### What needs to be done
Under this line are the records; write out word for word the part that begins at the line containing "0.234 states/eV per atom." and ends at the line containing "A: The E_vac − E_CBM is 0.99 eV.", and no more.

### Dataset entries
Simulation summary

Q: What does DFT (LDA) give for Ir on the Te site (Ir_Te) in beta-TeO3 (site fraction 1/8) (remark: doubtful)?
A: The calculated widest DOS gap near the Fermi level E_F is 0.619 eV.
As measured, undoped TeO3 (R-3c) has a band gap of 3.1 eV (reanalysis of a published diffuse reflectance spectrum).

Task: estimate the DFT (r2SCAN) result for P on the B site (P_B) (next to 1 B and 2 C) in YB2C (Pbam) (site fraction 1/16).
Answer: density of states within about 0.4 eV of the Fermi energy 0.211 states/eV per atom

Q: What does v2-sregTM give for rhombohedral perovskite CuLaO3?
A: The density of states within about 0.4 eV of the Fermi energy is 0.259 states/eV per atom.

Task: estimate the r²SCAN+rVV10 result for Bi on the Te site (Bi_Te) (next to 1 Hg and 3 Zn) in Zn3HgSeTe3 (P3m1) (site fraction 1/12).
Answer: substitutional energy 1.66 eV

Task: estimate the DFT (PBEsol) result for the (010) surface of HgCd2SeTe2 (Cm) (film 6.8 angstroms in thickness).
Answer: E_surf 0.27 J m-2

Q: What does SCAN+rVV10 give for a neutral Ti-on-Ge antisite in HfTiGe (P4/nmm) (24-atom cell, from the pure elements) (remark: doubtful: it includes the strain energy of another functional's geometry)?
A: The defect formation energy is 3.51 eV.

Q: What does hybrid DFT (HSE06) give for AlMo2WN4 (P3m1)?
A: The calculated E_gap is 0.00 eV.

Q: What does DFT (PBEsol) give for Pt3TiSi6 (P3m1)?
A: The incompressibility is 159 GPa.

Q: What does DFT (LDA) give for a neutral Al antisite on the Ru site (Al_Ru) (site 2 of 2) in Al3CoRu2 (P4/nmm) (supercell size: 24 atoms)?
A: The density of states within about 0.4 eV of the Fermi energy is 0.407 states/eV per atom.

Task: estimate the HSE12s+SOC result for a (10-10) film of Y3PtIn3Sn2 (about 13 Å thick (on the ordered crystal's own axes), with Ge for the outermost Sn).
Answer: calculated E_gap 0.00 eV

Q: What does HSEsol give for GaPt3Fe (C2/c)?
A: The magnetic moment is 0.84 μB per atom.

Q: What does DFT (PBEsol) give for a neutral Mn antisite on the Sb site (Mn_Sb) in SnMnSb2O8 (Cmmm) (supercell size: 24 atoms) (remark: not the ground state)?
A: The density of states within about 0.4 eV of the Fermi energy is 0.197 states/eV per atom, the spin polarisation of the electronic states near the Fermi level is 55.15 %, the total magnetic moment per cell is 11.69 μ_B and the largest atomic spin magnetic moment is 3.651 μ_B.

Task: estimate the DFT (PBEsol) result for La4Mg5Ca (P4/mmm).
Answer: density of states within about 0.2 eV of the Fermi energy 0.959 states/eV per atom, polycrystalline shear modulus in the Voigt-Reuss-Hill approximation 20.64 GPa, aggregate Young's modulus Y (VRH) 51.40 GPa, C11 45.35 GPa, C12 30.14 GPa and C13 26.16 GPa

Q: What does hybrid DFT (HSE06) give for a neutral P antisite on the S site (P_S) (site 3 of 3) in a sheet of AgP2VS6 (supercell size: 20 atoms) (remark: not the ground state)?
A: The total magnetic moment per cell is 2.999 μ_B and the largest atomic spin magnetic moment is 1.620 μ_B.

Q: What does hybrid DFT (HSE06) give for Rh substituting for Ca in CaF2 (Fm-3m) (1 in 8) (remark: doubtful)?
A: The calculated widest DOS gap near the Fermi level E_F is 4.403 eV.
As measured, undoped CaF2 (Fm-3m) has a band gap of 11.8 eV.

Task: estimate the hybrid DFT (HSE06) result for the (110) surface of MgCd4O5 (I4/mmm) (9.3 Å film).
Answer: calculated E_gap 1.29 eV

Task: estimate the AM05+U result for Ni on the Ta site (Ni_Ta) (site 1 of 2) in beta-TaBiO4 (site fraction 1/4).
Answer: total magnetic moment per cell 2.987 μ_B and largest atomic spin magnetic moment 2.061 μ_B

Task: estimate the HISS result for VZr2Se6 (R-3).
Answer: largest atomic spin magnetic moment 1.215 μ_B

Task: estimate the hybrid DFT (HSE06) result for the (101) surface of GaNb4Sb2 (I4/mcm) (film 6.7 angstroms in thickness).
Answer: calculated E_gap 0.00 eV

Q: What does MS-PBEl give for F on the N site (F_N) in PtN2 (Pa-3) (site fraction 1/16) (remark: doubtful: the moment doesn't fit the electron count, so bands are partly filled on this k-mesh)?
A: The total magnetic moment per cell is 1.123 μ_B and the largest atomic spin magnetic moment is 0.581 μ_B.

Q: What does DFT (PBEsol) give for Hf on the Yb site (Hf_Yb) (3-fold site) in CdCu2Yb5 (Fmmm) (site fraction 1/20) (remark: doubtful)?
A: The density of states within about 0.4 eV of the Fermi energy is 4.843 states/eV per atom.

Q: What does r²SCAN+rVV10 give for Al4PtCo3 (R3)?
A: The density of states within about 0.4 eV of the Fermi energy is 0.591 states/eV per atom, the spin polarisation of the electronic states near the Fermi level is -33.20 %, the largest atomic spin magnetic moment is 0.967 μ_B and the E_mix (ref. PtAl and CoAl, both P213) is -18.32 meV/atom.

Task: estimate the r²SCAN+rVV10 result for a neutral Ti antisite on the Bi site (Ti_Bi) in Bi2CuTi4 (C2/c) (supercell size: 28 atoms).
Answer: density of states within about 0.4 eV of the Fermi energy 1.157 states/eV per atom

Task: estimate the SevenNet-l3i5 (machine-learned potential) result for Sn2Ti6O (P-3m1).
Answer: incompressibility 119 GPa

Q: What does DFT (r2SCAN) give for a neutral missing Hf atom (v_Hf) (site 1 of 4) in NbHf4CN4 (R3m) (supercell size: 30 atoms)?
A: The density of states within about 0.4 eV of the Fermi energy is 0.234 states/eV per atom.

Task: estimate the hybrid DFT (HSE06) result for Sn2Pd6Sc (P-62m).
Answer: density of states within about 0.2 eV of the Fermi energy 0.200 states/eV per atom

Task: estimate the PET-OMat-S (machine-learned potential) result for neutral H in an interstitial position (H_i) in Al5Ta4 (I4/mmm) (27-atom supercell, Ta-rich conditions).
Answer: defect formation energy 0.18 eV

Q: What does MS-PBEl give for the (001) surface of MgCa2O3 (Immm) (film 9.8 angstroms in thickness)?
A: The E_vac − E_CBM is 0.99 eV.

Q: What does DFT (LDA) give for AsS (C2/m)?
A: The density of states within about 0.4 eV of the Fermi energy is 0.143 states/eV per atom.

Q: What does DFT (r2SCAN) give for a neutral missing Lu atom (v_Lu) in MoLuRa2O6 (Fm-3m) (40 atoms per supercell, pure elements as reference)?
A: The defect formation energy is 5.13 eV.

Task: estimate the PET-OMat-S (machine-learned potential) result for Ca2MgNi2 (Immm).
Answer: incompressibility 50 GPa

Task: estimate the HISS result for the (11-20) surface of In3GaTe4 (R-3m) (6.4 Å film).
Answer: electron work function 4.37 eV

{"compound": "O interstitial near the amorphous HfO2/amorphous SiO2 interface", "system": "1.8 Å into the amorphous HfO2 from interface 2, bonded to 4 Hf at charge +2, bonded to 2 Hf + 1 Si at charge -2", "method": "HSE06 hybrid DFT", "remark": "one site in one model; a metastable level; includes a wider rearrangement of the stack; the defect moves or rebonds away from this site; not converged with the cell's size; this method missed its lab check", "(+1/0) charge transition level above the VBM of amorphous SiO2 [eV]": 1.45, "(+1/0) charge transition level below the CBM of amorphous SiO2 [eV]": 6.02, "(0/-1) charge transition level above the VBM of amorphous HfO2 [eV]": 2.10, "(0/-1) charge transition level below the CBM of amorphous HfO2 [eV]": 3.45, "(0/-1) charge transition level above the VBM of amorphous SiO2 [eV]": 2.59, "(0/-1) charge transition level below the CBM of amorphous SiO2 [eV]": 4.88}
{"compound": "SiF2I2 adsorbed on Si-terminated PtSi(011) (axes b < a < c)", "method": "rev-vdW-DF2", "ΔE_ZPE upon adsorption [eV]": 0.02, "adsorbate net charge from Bader charge analysis [e]": 0.00, "ΔΦ (after minus before adsorption) at one adsorbate per 1.58 nm² [eV]": 0.03, "highest-frequency harmonic mode of the adsorbate [cm⁻¹]": 912}
{"compound": "pristine Al(111) surface", "system": "reaction MoO2Cl2 → MoOCl2* + O* (dissociative adsorption), 1.10 nm² supercell", "method": "r2SCAN+rVV10", "remark": "not checked against measurements", "E_rxn at the most stable site found (product vs. separated reactants) [eV]": -3.88}
{"compound": "bare Re(0001)", "system": "etch step CCl4(g) → CCl3 (on 2 Re) + Cl (on 3 Re), where the CCl3 is held only through its Cl, with no bond from its C to the surface (CCl4 breaking its C-Cl bond), 1.05 nm² cell", "method": "r2SCAN+rVV10", "remark": "not checked against measurements; a far lower form of the product probably exists", "reaction energy with the separated reactants as the zero of energy [eV]": -2.45}
{"compound": "CuAl", "space_group": "C2/m", "system": "(111) surface, outer planes as cut: Al2/Cu2/Al2/Cu at depths of 0.0/0.4/0.7/1.5 Å, axes: 12.1 × 4.1 × 6.9 Å", "method": "r2SCAN+rVV10//rev-vdW-DF2", "remark": "not checked against measurements", "specific surface energy (at mid-range chemical potentials) [J/m2]": 1.7}
{"compound": "bare Ru(0001)", "system": "RuO4 adsorbed, 1.01 nm² cell", "method": "transition-state theory on r2SCAN+rVV10", "remark": "a lower, reacted state exists", "Arrhenius Ea for molecular desorption at 250 °C [eV]": 4.70, "base-10 logarithm of the Arrhenius A factor for non-dissociative desorption in s⁻¹ at 250 °C": 16.8, "log10(k_des/s⁻¹) for molecular desorption at 150 °C": -39.2, "log10(k_des/s⁻¹) for molecular desorption at 250 °C": -28.5, "log10(k_des/s⁻¹) for molecular desorption at 350 °C": -21.2, "log10(k_des/s⁻¹) for molecular desorption at 450 °C": -16.0}
{"compound": "CH3NH2* → CH2NH2* + H* step on the Si-terminated RhSi(011) slab (MnP prototype, axes b < a < c)", "method": "optB88-vdW//rev-vdW-DF2", "remark": "not checked against measurements", "energy change of the surface reaction, each species adsorbed on its own [eV]": 0.53}
{"compound": "first intermediate in the aqueous cleavage of the Si-N bond of Si(OSiH3)(NH2)2-NHSiH3 (a cluster model of silicon oxynitride) by HF", "system": "3 further explicit waters, etchant at 1 mol/L, associative path; at this point: adduct", "method": "ωB97M-V/SMD//B3LYP-D4", "Wiberg bond order between the central Si and the leaving N": 0.77, "IAO charge on the central Si atom [e]": 1.80, "IAO atomic charge on the departing N atom [e]": -1.18, "Wiberg bond order of the new Si–F bond": 0.46}
{"compound": "gaseous TiCpCl", "system": "name: chloro(cyclopentadienyl)titanium", "method": "ωB97X-D3(BJ)", "net Hirshfeld charge on the Ti atom [e]": 0.38, "net Hirshfeld charge on the C₅H₅ ligand [e]": -0.08, "net Hirshfeld charge on the Cl atom [e]": -0.30, "Hirshfeld spin population ρ_spin(Ti)": 1.81, "Hirshfeld spin on Cp": 0.17, "Hirshfeld spin population ρ_spin(Cl)": 0.03}
{"compound": "the reaction NH3* + Cl* → NH2* + HCl* on Al/Sc-terminated Al3Sc(111)", "method": "rev-vdW-DF2", "remark": "not checked against measurements", "energy change of the surface reaction, each species adsorbed on its own [eV]": 1.38}
{"compound": "CH3C(CH)N adsorbed on Mo(321)", "method": "r2SCAN+rVV10//rev-vdW-DF2", "remark": "the same calculation in rev-vdW-DF2 missed its lab check", "formation energy relative to CH4(g), NH3(g) and H2(g) [eV]": 1.30}
{"compound": "amorphous mixed oxide of indium, gallium and zinc in the atomic proportions 1:3:2", "system": "O atom (bonded to 1 In, 1 Ga and 3 Zn at 2.01 to 2.31 Å), quenched sample no. 3, free of defects", "method": "HSE06 on r2SCAN geometries", "remark": "such values missed their lab check; a learned potential made the glass", "¹⁷O NMR quadrupolar coupling parameter C_Q [MHz]": 1.75}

When K2NaAlGeS5 (space group P1) is calculated with HSE06, the calculated minimum direct band gap is 3.67 eV. When hexagonal MgTeS3 (space group P63) is calculated with HSE06, the calculated minimum direct band gap is 3.03 eV and the calculated band-gap energy (incl. SOC) is 2.81 eV. When tetragonal ordered Sn0.25Ge0.25Si0.5 (space group I-42d) is calculated with HSE06, the calculated minimum direct band gap is 1.19 eV. We ran HSE06 on tetragonal Li2CN2 (space group I4/mmm) and found that its calculated minimum direct band gap is 4.89 eV. We ran HSE06 on monoclinic LiGa2AlTe3 (space group P2/c) and found that its calculated minimum direct band gap is 0.73 eV and its calculated band-gap energy (incl. SOC) is 0.70 eV. We ran HSE06 on rhombohedral TlPb6BiNiSi6O21 (space group R3c) and found that its calculated minimum direct band gap is 3.69 eV. When tetragonal AgGa2P5 (space group I-42m) is calculated with HSE06+D3, the calculated minimum direct band gap is 1.62 eV, the calculated band-gap energy (incl. SOC) is 1.62 eV, the mass per unit volume is 4.37 g/cm3 and the energy above the convex hull of competing phases is 87 meV per atom. We ran HSE06 on hexagonal NbOF (space group P63mc) and found that its calculated minimum direct band gap is 1.91 eV and its calculated band-gap energy (incl. SOC) is 1.86 eV. We ran HSE06 on orthorhombic TlBaLaSc2Se2S4 (space group Cmmm) and found that its calculated minimum direct band gap is 1.97 eV. When monoclinic Cs2Mo3O10 (space group C2/c) is calculated with HSE06, the calculated minimum direct band gap is 5.15 eV, the mass per unit volume is 3.93 g/cm3 and the energy above the convex hull of competing phases is -23 meV per atom. When YZrCoNiSb2 (space group R3m) is calculated with HSE06, the calculated minimum direct band gap is 1.51 eV. We ran HSE06 on tetragonal Cs2ZnSnTe4 (space group I-42m) and found that its calculated minimum direct band gap is 2.08 eV and its calculated band-gap energy (incl. SOC) is 1.25 eV. When orthorhombic BeSiN2 (space group Pna21) is calculated with HSE06, the calculated minimum direct band gap is 6.66 eV and the mass per unit volume is 3.26 g/cm3. When it is measured, the density is 3.24 g/cm³ (298 K, X-ray). We ran HSE06 on hexagonal RaNbO3 (space group P63/mmc) and found that its calculated minimum direct band gap is 1.06 eV, its mass per unit volume is 8.13 g/cm3 and its energy above the convex hull of competing phases is 34 meV per atom. When Ni2FeF6 (space group Pbcn) is calculated with r2SCAN+U, the calculated minimum direct band gap is 2.71 eV. We ran HSE06 on rhombohedral Cs3Mo2N5 (space group R-3c) and found that its calculated minimum direct band gap is 2.15 eV and its mass per unit volume is 4.68 g/cm3. When monoclinic Li2Ca3NiO6 (space group C2/m) is calculated with HSE06, the calculated minimum direct band gap is 2.67 eV. When Ba2ZnSe3 (space group Pnma) is calculated with HSE06, the calculated minimum direct band gap is 2.61 eV. We ran HSE06 on monoclinic ordered Hf0.5Zr0.5Cl4 (space group Cc) and found that its calculated minimum direct band gap is 4.14 eV and its calculated band-gap energy (incl. SOC) is 4.12 eV. When rhombohedral FeW6O12 (space group R3) is calculated with HSE06, the calculated minimum direct band gap is 1.67 eV and the calculated band-gap energy (incl. SOC) is 1.61 eV. We ran HSE06 on rhombohedral AgScS2 (space group R-3m) and found that its calculated minimum direct band gap is 2.93 eV. We ran HSE06 on tetragonal ZnMnS2 (space group P-4m2) and found that its calculated minimum direct band gap is 3.56 eV. When kyawthuite (BiSbO4) is calculated with HSE06, the calculated minimum direct band gap is 4.41 eV and the calculated band-gap energy (incl. SOC) is 4.10 eV. We ran HSEsol on orthorhombic Tl2GeTe3 (space group Pnma) and found that its calculated minimum direct band gap is 0.85 eV, its mass per unit volume is 7.59 g/cm3 and its energy above the convex hull of competing phases is -13 meV per atom. When Tl2GeTe3 (orthorhombic) is measured, the density is 7.61 g/cm³ (single crystal, calculated from lattice parameters, X-ray).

### Solution to the problem
A: The density of states within about 0.4 eV of the Fermi energy is 0.234 states/eV per atom.

Task: estimate the hybrid DFT (HSE06) result for Sn2Pd6Sc (P-62m).
Answer: density of states within about 0.2 eV of the Fermi energy 0.200 states/eV per atom

Task: estimate the PET-OMat-S (machine-learned potential) result for neutral H in an interstitial position (H_i) in Al5Ta4 (I4/mmm) (27-atom supercell, Ta-rich conditions).
Answer: defect formation energy 0.18 eV

Q: What does MS-PBEl give for the (001) surface of MgCa2O3 (Immm) (film 9.8 angstroms in thickness)?
A: The E_vac − E_CBM is 0.99 eV.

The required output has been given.